In a statement yesterday with the US Securities and Exchange Commission (SEC), HP said it expects a certified tally of the 19 March shareholder vote within a few weeks, which would show a majority in favour of the acquisition of Compaq.
"Day One" (the first day of integration) will occur some time following the legal close of the acquisition, with an internal memo last week suggesting that late May is a probable date.
Product roadmaps and additional management appointments will be released on Day One. But HP admitted that structuring the new entity and deciding who stays and who goes will take several months.
Most of the 150,000 employees at HP and Compaq will be unaffected by the merger and will continue in the same jobs. However, about 10% of the workforce is likely to go, HP admitted two weeks ago.
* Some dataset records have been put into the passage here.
Machine-learning estimates:

orthorhombic CaAgScTe3 in Pnma
functional: ML-r2SCAN+rVV10
ΔHf: -1.2 eV/atom

amorphous Hf69Al20Zn11 oxide
functional: ML-r2SCAN+rVV10
remark: a learned potential made the glass
density (d): 8.2 g/cm^3

tetragonal BaZnAsCl in P4/nmm, Ba monovacancy
functional: ML-HSE06
remark: further charges may be stable
(0/-) CTL above the VBM: 0.1 eV

In0.4375Ga0.5625As/AlP0.5Sb0.5 on GaAs(001)
functional: ML-HSE06 + spin-orbit coupling
remark: this method failed a lab check
CBO (AlP0.5Sb0.5 relative to In0.4375Ga0.5625As): 0.3 eV

cubic Zr3Ni in Pm-3n, single Ni ↔ Zr site swap, charge: 0
functional: ML-r²SCAN
site-exchange energy for two neighboring atoms: 1.3 eV

monoclinic Zr3TiMn3PbO12 in Cc
functional: ML-r2SCANh
high-frequency dielectric constant: 5.0

In0.8125Al0.1875As0.625P0.375/AlAs0.625Sb0.375 on InP(110)
functional: ML-HSE06 + spin-orbit coupling
remark: this method failed a lab check
VBO (In0.8125Al0.1875As0.625P0.375 relative to AlAs0.625Sb0.375): -0.1 eV

tellurium in cobalt at 500 K
functional: ML-r²SCAN
Gibbs free energy of grain boundary segregation: -0.9 eV

In0.6875Ga0.3125As/In0.125Ga0.875As, (001) orientation, at the in-plane lattice constant of In0.25Al0.75As
functional: ML-HSE06 + spin-orbit coupling
remark: this method failed a lab check
VBO (In0.6875Ga0.3125As relative to In0.125Ga0.875As): 0.1 eV

triclinic Ir6Pd2Rh8Cl3 in P-1, (001)-oriented surface
functional: ML-RPBE
H adsorption energy (RPBE): -0.2 eV

Ba4CeO6 in R-3c
functional: ML-HSE06
high-frequency dielectric constant: 3.9

tetragonal Lu2CuO4 in I4/mmm, (103)-oriented surface
functional: ML-r2SCAN+U+rVV10
surface energy γ: 1.5 J m⁻²

Ru (0001) on top of TiO2 (101) (anatase structure)
functional: ML-r2SCAN+rVV10 with HSE06 band edges
n-SBH: 0.3 eV

Cr (110) on top of Mo2N (001) (anti-anatase type)
functional: ML-r2SCAN+rVV10
remark: this method failed a lab check
W_sep: 3.8 J m⁻²

tetragonal RbTl2P21 in P42/mnm
functional: ML-r2SCAN and r2SCAN+rVV10
εs: 11

rhombohedral SrCa2WO6 in R3, calculated at 300 K
functional: ML-r²SCAN
isotopically pure lattice thermal conductivity: 4 W m-1 K-1

AuIn2 (111)/1L-InSe junction
functional: ML-r2SCAN+rVV10 with HSE06 band edges
remark: this method failed a lab check
n-SBH: 0.2 eV

K6MgS4 in P63mc
functional: ML-r2SCAN+rVV10
ΔHf: -1.4 eV/atom

MgLa on top of AlGaN2 (0001)
functional: ML-r²SCAN
interfacial energy γ: 0.0 J m⁻²

Rb10Ca2La3Br3F2 in P-1
functional: ML-r2SCANh
remark: without LO-TO splitting
ω_max(Γ): 251 cm-1

orthorhombic Lu3Pd5 in Cmcm, (111)-oriented surface
functional: ML-r2SCAN+rVV10
vacuum work function: 3.8 eV

amorphous Hf61Mo34Al5 oxide
functional: ML-r2SCAN+rVV10
remark: a learned potential made the glass
formation energy per atom (E_form): -3.1 eV/atom

amorphous In56Zn29Ga15 oxide
functional: ML-r2SCAN+rVV10
remark: a learned potential made the glass
formation energy per atom (E_form): -1.7 eV/atom

tetragonal MgNbMoO6 in P42nm, calculated at 300 K
functional: ML-r2SCAN+U
isotopically pure lattice thermal conductivity: 5 W m-1 K-1

amorphous Ge20Si32Se4Te24S20
functional: ML-HSE06
remark: a learned potential made the glass
estimated Eg excluding tail states: 1.8 eV

CaMo2S5 in I4/mcm
functional: ML-r2SCAN+rVV10
bulk elastic modulus: 52 GPa

orthorhombic CrGeS4 in Cmmm
functional: ML-r²SCAN
ΔHf: -0.5 eV/atom

non-crystalline zirconium-nickel-strontium-silicon (39 at.% Zr, 27 at.% Ni, 8 at.% Sr and 26 at.% Si)
functional: ML-r²SCAN
remark: a learned potential made the glass; the modulus is about 15% above a fully relaxed glass's
Young's modulus: 96 GPa

crystalline MoWC2 gate electrode on amorphous HfO2, interfacial oxygen 4.5 nm⁻²
functional: ML-r²SCAN
remark: a learned potential made the glass
work of adhesion Wad for rigid separation: 3.0 J m⁻²

monoclinic MgZn2Te3 in Cc, H in an interstitial position, under the most favorable growth conditions for the defect
functional: ML-r2SCAN+rVV10 with HSE06 band edges
remark: further charges may be stable
ΔHf (EF = E_VBM + Eg/2): 1.9 eV

ScNiGa2 on Ga2AsSb(001)
functional: ML-r²SCAN
interfacial energy γ: 0.6 J m⁻²

orthorhombic Ca3Pd5Al6 in Pmmn, (110)-oriented surface
functional: ML-RPBE
H adsorption energy (RPBE): -0.3 eV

# Properties predicted by machine learning for materials that may not exist

When interstitial Al in Ag₂CdIn₂S₅ (Cm, monoclinic) is calculated with an ML model of the study of a defect (r2SCAN, against HSE06's band edges) (remark: further charges may be stable), the defect's formation energy in mid-gap, under the growth that favours it is 2.20 eV.

We ran an ML model of the study of a defect (r2SCAN, against HSE06's band edges) on interstitial H in Sr3SnO (R-3m) (remark: further charges may be stable) and found that its defect's formation energy in mid-gap, under the growth that favours it is 0.68 eV.

We ran ML-r2SCAN+rVV10 with HSE06 band edges on interstitial Mn in Sr₂ZnBiP (P2₁/m, monoclinic) (growth conditions giving the lowest defect formation energy) (remark: further charges may be stable) and found that its formation energy with Fermi level in mid gap is 1.81 eV.

When Li at the La position in LaTe₂BrO₅ (I4/mmm, tetragonal) (growth conditions giving the lowest defect formation energy) is calculated with ML-r2SCAN with HSE06 band edges (remark: further charges may be stable), the formation energy with Fermi level in mid gap is 1.60 eV.

When interstitial Cu in Bi₂S₃ (Pnma, orthorhombic) is calculated with an ML model of the study of a defect (r2SCAN+rVV10, against HSE06's band edges) (remark: further charges may be stable), the defect's formation energy in mid-gap, under the growth that favours it is -0.07 eV.

We ran an ML model of the study of a defect (r2SCAN+rVV10, against HSE06's band edges) on interstitial Be in TiS₂ (R3̄m, rhombohedral) (remark: further charges may be stable) and found that its defect's formation energy in mid-gap, under the growth that favours it is 0.59 eV.

We ran an ML model of the study of a defect (r2SCAN+rVV10, against HSE06's band edges) on interstitial H in Mg₃Al₂P₄ (C2/c, monoclinic) (remark: further charges may be stable) and found that its defect's formation energy in mid-gap, under the growth that favours it is 1.42 eV.

We ran ML-r2SCAN+rVV10 with HSE06 band edges on an Y vacancy in SrYAl₄AsSe₇ (Fmm2, orthorhombic) (growth conditions giving the lowest defect formation energy) (remark: further charges may be stable) and found that its formation energy with Fermi level in mid gap is 1.87 eV.

When Mg at the La position in Ba₂LaTaO₆ (P2₁/c, monoclinic) (growth conditions giving the lowest defect formation energy) is calculated with ML-r2SCAN with HSE06 band edges (remark: further charges may be stable), the formation energy with Fermi level in mid gap is 0.14 eV.

We ran ML-r2SCAN with HSE06 band edges on Nd at the Ca position in Sr₆CaZr(BO₃)₆ (R3̄, rhombohedral) (growth conditions giving the lowest defect formation energy) (remark: further charges may be stable) and found that its formation energy with Fermi level in mid gap is -0.61 eV.

We ran ML-r2SCAN with HSE06 band edges on Be at the B position in YBS₃O₁₂ (C2/c, monoclinic) (growth conditions giving the lowest defect formation energy) (remark: further charges may be stable) and found that its formation energy with Fermi level in mid gap is -0.83 eV.

We ran ML-r2SCAN with HSE06 band edges on a P antisite on the Ag site in Ag₂CuPO₄ (P2₁/m, monoclinic) (growth conditions giving the lowest defect formation energy) (remark: further charges may be stable) and found that its formation energy with Fermi level in mid gap is 5.10 eV.

We ran ML-r2SCAN with HSE06 band edges on a Sr vacancy in SrB₂Se₄ (Cc, monoclinic) (growth conditions giving the lowest defect formation energy) (remark: further charges may be stable) and found that its formation energy with Fermi level in mid gap is 0.26 eV.

We ran an ML model of the study of a defect (r2SCAN+rVV10, against HSE06's band edges, with one trapped carrier's self-interaction removed) on Si at the Te position in ordered ZnTe₀.₅S₀.₅ (R3m, rhombohedral) (remark: further charges may be stable) and found that its defect's formation energy in mid-gap, under the growth that favours it is 1.97 eV.

We ran ML-r2SCAN+rVV10 with HSE06 band edges on interstitial Tl in TlAsO₂ (Ama2, orthorhombic) (growth conditions giving the lowest defect formation energy) (remark: further charges may be stable) and found that its formation energy with Fermi level in mid gap is 1.48 eV.

When Br at the O position in Mo₂P₂O₁₁ (Cm, monoclinic) is calculated with an ML model of the study of a defect (r2SCAN, against HSE06's band edges) (remark: further charges may be stable), the defect's formation energy in mid-gap, under the growth that favours it is 0.69 eV.

We ran ML-r2SCAN with HSE06 band edges on Sb at the Ge position in Na₄GeO₄ (P1̄, triclinic) (growth conditions giving the lowest defect formation energy) (remark: further charges may be stable) and found that its formation energy with Fermi level in mid gap is 0.19 eV.

We ran ML-r2SCAN with HSE06 band edges on Mn at the Ge position in ordered Ge₀.₅Si₀.₅S₂ (I4̄, tetragonal) (growth conditions giving the lowest defect formation energy) (remark: further charges may be stable) and found that its formation energy with Fermi level in mid gap is 1.11 eV.

When interstitial O in Cu₂SnO₄ (I4/mmm, tetragonal) (growth conditions giving the lowest defect formation energy) is calculated with ML-r2SCAN with HSE06 band edges (remark: further charges may be stable), the formation energy with Fermi level in mid gap is 1.70 eV.

When Gd at the Sb position in SrAuSbTe₃ (P2₁/m, monoclinic) (growth conditions giving the lowest defect formation energy) is calculated with ML-r2SCAN+rVV10 with HSE06 band edges (remark: further charges may be stable), the formation energy with Fermi level in mid gap is 0.01 eV.

We ran ML-r2SCAN with HSE06 band edges on a Se vacancy in CdSiSe₂S (C222₁, orthorhombic) (growth conditions giving the lowest defect formation energy) (remark: further charges may be stable) and found that its formation energy with Fermi level in mid gap is 1.62 eV.

We ran an ML model of the study of a defect (r2SCAN+rVV10, against HSE06's band edges) on P at the S position in K₃AgZn₂Fe₂Al₂S₁₀ (P1, triclinic) (remark: further charges may be stable) and found that its defect's formation energy in mid-gap, under the growth that favours it is 1.82 eV.

When Se at the S position in tetragonal PtS (growth conditions giving the lowest defect formation energy) is calculated with ML-r2SCAN with HSE06 band edges (remark: further charges may be stable), the formation energy with Fermi level in mid gap is 0.16 eV.

We ran ML-r2SCAN+rVV10 with HSE06 band edges on Ta at the W position in WS₂ (R3m, rhombohedral) (growth conditions giving the lowest defect formation energy) (remark: further charges may be stable) and found that its formation energy with Fermi level in mid gap is -0.70 eV.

# Estimates from a network trained on simulations for real and hypothetical materials

When a sulfur antisite on the calcium site in ZnCa$_{4}$S$_{5}$ (space group I$\bar{4}$) is calculated with ML-hybrid DFT (HSE06) (remark: further charges may be stable), the (+/0) level relative to the valence band maximum is 1.0 eV.
We ran ML-DFT (r2SCAN) on the a-HfO$_{2}$–MoIr$_{3}$ interface (remark: a learned potential made the glass) and found that its unrelaxed W$_{ad}$ is 2.3 J/m².
We ran ML-DFT (r2SCAN) on a dilute V impurity in body-centered cubic Mo and found that its E$_{sol}$ relative to the pure solute element is -0.5 eV.
We ran ML-r2SCAN+rVV10 on ordered GeMo$_{0.5}$W$_{0.5}$O$_{4}$F$_{2}$ (space group P$\bar{3}$m1) and found that its estimated energy gap is 2.8 eV.
When SrMnF$_{4}$ (space group P4/mmm) is calculated with ML-r2SCAN+U, the hole effective mass m$_{h}$* is 11 m0.
When V on Y's site in YSi3N5 (space group P212121) is calculated with ML-r2SCAN with HSE06 band edges (remark: further charges may be stable), the (0/-) level relative to the valence band maximum is 2.6 eV.
When crystalline Pd on amorphous Al2O3 with 7 O/nm² between them is calculated with ML-DFT (r2SCAN) (remark: a learned potential made the glass), the unrelaxed W$_{ad}$ is 1.5 J/m².
When the (210) facet of Y$_{3}$Ir (space group Pm$\bar{3}$n) is calculated with ML-r2SCAN+rVV10, the work function Φ is 3.2 eV.
We ran ML-DD-RSH-CAM on a lithium antisite on the gallium site in orthorhombic LiGaS$_{2}$ (remark: further charges may be stable) and found that its (0/-) level relative to the valence band maximum is 1.7 eV.
We ran ML-DFT (r2SCAN) on BeTe(110) with a Mo$_{3}$Si overlayer and found that its energy per unit interface area is 1.8 J/m².
When the In$_{0.375}$Ga$_{0.625}$As$_{0.3125}$Sb$_{0.6875}$/In$_{0.1875}$Al$_{0.8125}$As$_{0.5625}$Sb$_{0.4375}$ heterojunction grown on InP(001) is calculated with ML-HSE06 + spin-orbit coupling (remark: this method failed a lab check), the valence-band offset (In$_{0.375}$Ga$_{0.625}$As$_{0.3125}$Sb$_{0.6875}$ minus In$_{0.1875}$Al$_{0.8125}$As$_{0.5625}$Sb$_{0.4375}$) is 0.7 eV.
When MgZr$_{3}$ZnCCl$_{12}$ (space group P2$_{1}$/c) is calculated with ML-r2SCAN and r2SCAN+rVV10, the total (electronic + ionic) dielectric constant is 7.
When the Al_Y–Y_Al double antisite in YAl$_{2}$ (space group P6/mmm) (charge: 0) is calculated with ML-DFT (r2SCAN), the defect formation energy E$_{form}$ of a closely spaced antisite pair is 3.9 eV.
When the (111) facet of Fe$_{3}$NiPt$_{12}$Au$_{2}$ (space group Cmmm) is calculated with ML-DFT (r2SCAN), the surface energy per unit area is 1.9 J/m².
We ran ML-r2SCAN+rVV10 on Y3I2S2 (space group C2/m) and found that its shear modulus is 24 GPa.
When monolayer WSSe (Se side down) on Al(110) is calculated with ML-r2SCAN+rVV10 with HSE06 band edges (remark: this method failed a lab check), the electron barrier height is 0.7 eV.
We ran ML-DFT (r2SCAN) on the a-ZrO$_{2}$–crystalline Al$_{3}$TaN$_{4}$ interface, with 2 O/nm² at the interface (remark: a learned potential made the glass; this method failed a lab check) and found that its WF_eff is 3.6 eV.
We ran ML-r2SCAN+rVV10 on the neutral selenium vacancy in AgInTeSe (space group I2$_{1}$2$_{1}$2$_{1}$) (Se-rich) and found that its E$_{f}$ is 2.2 eV.
When AlP(001) with a Ti$_{3}$Cu$_{4}$ overlayer is calculated with ML-r2SCAN with HSE06 band edges (remark: this method failed a lab check), the electron barrier height is 0.5 eV.
We ran ML-DFT (r2SCAN) on NaCuAg4P2S8 (space group P1) and found that its total (electronic + ionic) dielectric constant is 10.
We ran ML-DFT (r2SCAN) on Nb$_{2}$SnSb (space group P6$_{3}$/mmc) and found that its electron-phonon resistivity at 300 K is 41 uOhm cm.
We ran ML-r2SCAN+rVV10 with HSE06 band edges on a promethium atom occupying a mercury lattice site in HgCd$_{2}$SeS$_{2}$ (space group Cmc2$_{1}$) (at the chemical potential limit most favorable to the defect) (remark: further charges may be stable) and found that its defect formation energy E^f for a mid-gap Fermi level is 0.7 eV.
When GaAs(110) with a Hf$_{2}$Ga$_{3}$ overlayer is calculated with ML-r2SCAN with HSE06 band edges (remark: this method failed a lab check), the electron barrier height is 0.5 eV.
When the PbZrO3/La0.5Y0.5Ga0.5Sc0.5O3 heterojunction (substrate: BiAl0.25Sc0.75O3(001)) is calculated with an ML model of a dielectric-dependent hybrid + spin-orbit coupling (remark: this method failed a lab check), the conduction-band offset (La$_{0.5}$Y$_{0.5}$Ga$_{0.5}$Sc$_{0.5}$O$_{3}$ minus PbZrO$_{3}$) is 2.4 eV.
We ran ML-r2SCAN+rVV10 on Cs$_{2}$LaInPtSe$_{4}$S$_{2}$ (space group P4/nmm) and found that its CBM effective mass is 0.5 m0.
We ran an ML model of a learned potential on amorphous S55Al32Ti13 oxynitride with 14% N and found that its volumetric mass density is 3.0 g/cm3.
We ran ML-r2SCAN+rVV10 on In3AsSe3 (space group Cm) (at 300 K) and found that its isotope-pure lattice thermal conductivity (LTC) is 2.4 W/(m·K).
When the (110) facet of PrAuGa$_{3}$ (space group I4mm) is calculated with ML-r2SCAN+rVV10, the surface energy per unit area is 1.3 J/m².
We ran ML-DFT (r2SCAN) on the Bi_Mg–Mg_Bi double antisite in BiMg$_{2}$O$_{2}$(SbO$_{4}$) (space group Cmcm) (charge: 0) and found that its defect formation energy E$_{form}$ of a closely spaced antisite pair is 1.7 eV.
When amorphous P70W16Si14 oxide is calculated with ML-r2SCAN+rVV10 (remark: a learned potential made the glass), the volumetric mass density is 3.2 g/cm3.
When β-Ga$_{2}$O$_{3}$($\bar{2}$01) with an Y$_{2}$Au overlayer is calculated with ML-r2SCAN with HSE06 band edges (remark: this method failed a lab check), the electron barrier height is -0.2 eV.
When the Ge/Si$_{1-x}$Sn$_{x}$ (x = 0.03125) heterojunction grown on Si$_{0.75}$Ge$_{0.25}$(001) is calculated with ML-HSE06 + spin-orbit coupling (remark: this method failed a lab check), the valence-band offset (Ge minus Si$_{0.96875}$Sn$_{0.03125}$) is 0.9 eV.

# A fitted model's guesses for possibly hypothetical materials

Formula & Functional & Remark & Predicted optical band gap (Tauc) [eV] \\
\hline
amorphous Te-Sn-Ge (41 at.% Sn and 14 at.% Ge, balance Te) & ML-r2SCAN with HSE06's shift & a learned potential made the glass; this method failed a lab check & 0.32 \\
amorphous Te-Se-Ge-Sn (29 at.% Se, 7 at.% Ge and 7 at.% Sn, balance Te) & ML-r2SCAN with HSE06's shift & a learned potential made the glass; this method failed a lab check & 0.65 \\
amorphous Si-Te-O (cation ratio Si:Te = 82:18) & ML-r2SCAN with HSE06's shift & a learned potential made the glass; this method failed a lab check & 4.54 \\
amorphous Ge6Sb14Se80 & ML-r2SCAN with HSE06's shift & a learned potential made the glass; this method failed a lab check & 1.37 \\
amorphous titanium lead oxide (Pb/(Ti+Pb) = 0.45) & ML-r2SCAN with HSE06's shift & a learned potential made the glass; this method failed a lab check & 3.53 \\
amorphous HfZrSiON (26.7 at.% Hf, 4.1 at.% Zr, 3.4 at.% Si, 60.5 at.% O and 5.3 at.% N) & ML-r2SCAN with HSE06's shift & a learned potential made the glass; this method failed a lab check & 4.50 \\
amorphous Sn17Te36S30Se17 & ML-r2SCAN with HSE06's shift & a learned potential made the glass; this method failed a lab check & 0.76 \\
amorphous Ge22Sb20Se40S18 & ML-r2SCAN with HSE06's shift & a learned potential made the glass; this method failed a lab check & 1.40 \\
amorphous Si90Mo10 oxide & ML-r2SCAN with HSE06's shift & a learned potential made the glass; this method failed a lab check & 5.02 \\
amorphous PSiON (16.7 at.% P, 16.1 at.% Si, 53.8 at.% O and 13.4 at.% N) & ML-r2SCAN with HSE06's shift & a learned potential made the glass; this method failed a lab check & 6.05 \\
amorphous Si-Te-As (35 at.% Te and 17 at.% As, balance Si) & ML-r2SCAN with HSE06's shift & a learned potential made the glass; this method failed a lab check & 1.04 \\
amorphous aluminum silicon lanthanum oxide (Si/(Al+Si+La) = 0.33, La/(Al+Si+La) = 0.12) & ML-r2SCAN with HSE06's shift & a learned potential made the glass; this method failed a lab check & 6.55 \\
amorphous Ge-As-Te (32 at.% As and 16 at.% Te, balance Ge) & ML-r2SCAN with HSE06's shift & a learned potential made the glass; this method failed a lab check & 0.37 \\
amorphous S-Se (34 at.% Se, balance S) & ML-r2SCAN with HSE06's shift & a learned potential made the glass; this method failed a lab check & 2.04 \\
amorphous Si79Ba21 oxynitride with 58% N & ML-r2SCAN with HSE06's shift & a learned potential made the glass; this method failed a lab check & 4.54 \\
SiO$_{2}$–Al$_{2}$O$_{3}$–La$_{2}$O$_{3}$ glass (91.3 mol% SiO$_{2}$, 4.9 mol% Al$_{2}$O$_{3}$, 3.8 mol% La$_{2}$O$_{3}$) & ML-r2SCAN with HSE06's shift & a learned potential made the glass; this method failed a lab check & 6.76 \\
amorphous Ti53Si27Hf20 oxide & ML-r2SCAN with HSE06's shift & a learned potential made the glass; this method failed a lab check & 4.29 \\
amorphous niobium tantalum titanium oxide (Ta/(Nb+Ta+Ti) = 0.33, Ti/(Nb+Ta+Ti) = 0.25) & ML-r2SCAN with HSE06's shift & a learned potential made the glass; this method failed a lab check & 4.20 \\
amorphous silicon lithium phosphorus gallium oxide (Li/(Si+Li+P+Ga) = 0.17, P/(Si+Li+P+Ga) = 0.16, Ga/(Si+Li+P+Ga) = 0.04) & ML-r2SCAN with HSE06's shift & a learned potential made the glass; this method failed a lab check & 6.79 \\
amorphous Hf77Al19Ta4 oxide & ML-r2SCAN with HSE06's shift & a learned potential made the glass; this method failed a lab check & 5.33 \\
amorphous Si64Ca22Mo14 oxynitride with 54% N & ML-r2SCAN with HSE06's shift & a learned potential made the glass; this method failed a lab check & 3.58 \\
amorphous S-Se-Si (41 at.% Se and 16 at.% Si, balance S) & ML-r2SCAN with HSE06's shift & a learned potential made the glass; this method failed a lab check & 2.00 \\
amorphous boron germanium oxide (B0.78Ge0.22O1.61) & ML-r2SCAN with HSE06's shift & a learned potential made the glass; this method failed a lab check & 6.41 \\
amorphous zirconium aluminum hafnium oxide (Al/(Zr+Al+Hf) = 0.25, Hf/(Zr+Al+Hf) = 0.12) & ML-r2SCAN with HSE06's shift & a learned potential made the glass; this method failed a lab check & 5.24 \\
amorphous HfMgON (33.4 at.% Hf, 7.3 at.% Mg, 29.6 at.% O and 29.6 at.% N) & ML-r2SCAN with HSE06's shift & a learned potential made the glass; this method failed a lab check & 3.28 \\
amorphous SiBAlZrON (24.6 at.% Si, 8.6 at.% B, 2.2 at.% Al, 1.9 at.% Zr, 50.2 at.% O and 12.6 at.% N) & ML-r2SCAN with HSE06's shift & a learned potential made the glass; this method failed a lab check & 4.96 \\
amorphous HfLaTiON (28.9 at.% Hf, 4.6 at.% La, 2.1 at.% Ti, 54.6 at.% O and 9.6 at.% N) & ML-r2SCAN with HSE06's shift & a learned potential made the glass; this method failed a lab check & 3.79 \\
amorphous boron barium oxide (Ba/(B+Ba) = 0.33) & ML-r2SCAN with HSE06's shift & a learned potential made the glass; this method failed a lab check & 6.26 \\
amorphous Se-P-Ge (21 at.% P and 16 at.% Ge, balance Se) & ML-r2SCAN with HSE06's shift & a learned potential made the glass; this method failed a lab check & 1.68 \\
amorphous Ge44S31Te25 & ML-r2SCAN with HSE06's shift & a learned potential made the glass; this method failed a lab check & 0.72 \\
amorphous indium tin tungsten tellurium oxide (Sn/(In+Sn+W+Te) = 0.17, W/(In+Sn+W+Te) = 0.14, Te/(In+Sn+W+Te) = 0.09) & ML-r2SCAN with HSE06's shift & a learned potential made the glass; this method failed a lab check & 3.17 \\
amorphous hafnium calcium sodium magnesium oxide (Ca/(Hf+Ca+Na+Mg) = 0.37, Na/(Hf+Ca+Na+Mg) = 0.15, Mg/(Hf+Ca+Na+Mg) = 0.09) & ML-r2SCAN with HSE06's shift & a learned potential made the glass; this method failed a lab check & 5.27 \\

Two methods will be used to structure the workforce of the new company. HP refers to these as "adopt and go" and "managed selection".
In adopt and go, strategic units from either HP or Compaq will migrate as an almost-complete entity into the new HP. This method will be used where the merged entity has to make a clear choice between directly competing business or product groups in HP and Compaq, with the winner surviving almost intact.
Managed selection will form new business groups by combining employees from HP and Compaq. Senior managers will choose their subordinates, and this process will continue on a top-down basis until the group is fully staffed, HP said. Examples of business units likely to go through managed selection are finance functions or sales and management functions, HP said.
Layoffs and severance payments will vary in time and structure from country to country, depending on local employment laws, HP said.
HP also said it was not concerned about Hewlett's lawsuit to block the merger on the grounds that HP improperly solicited votes from some large shareholders. That lawsuit will go forward to trial on 23 April.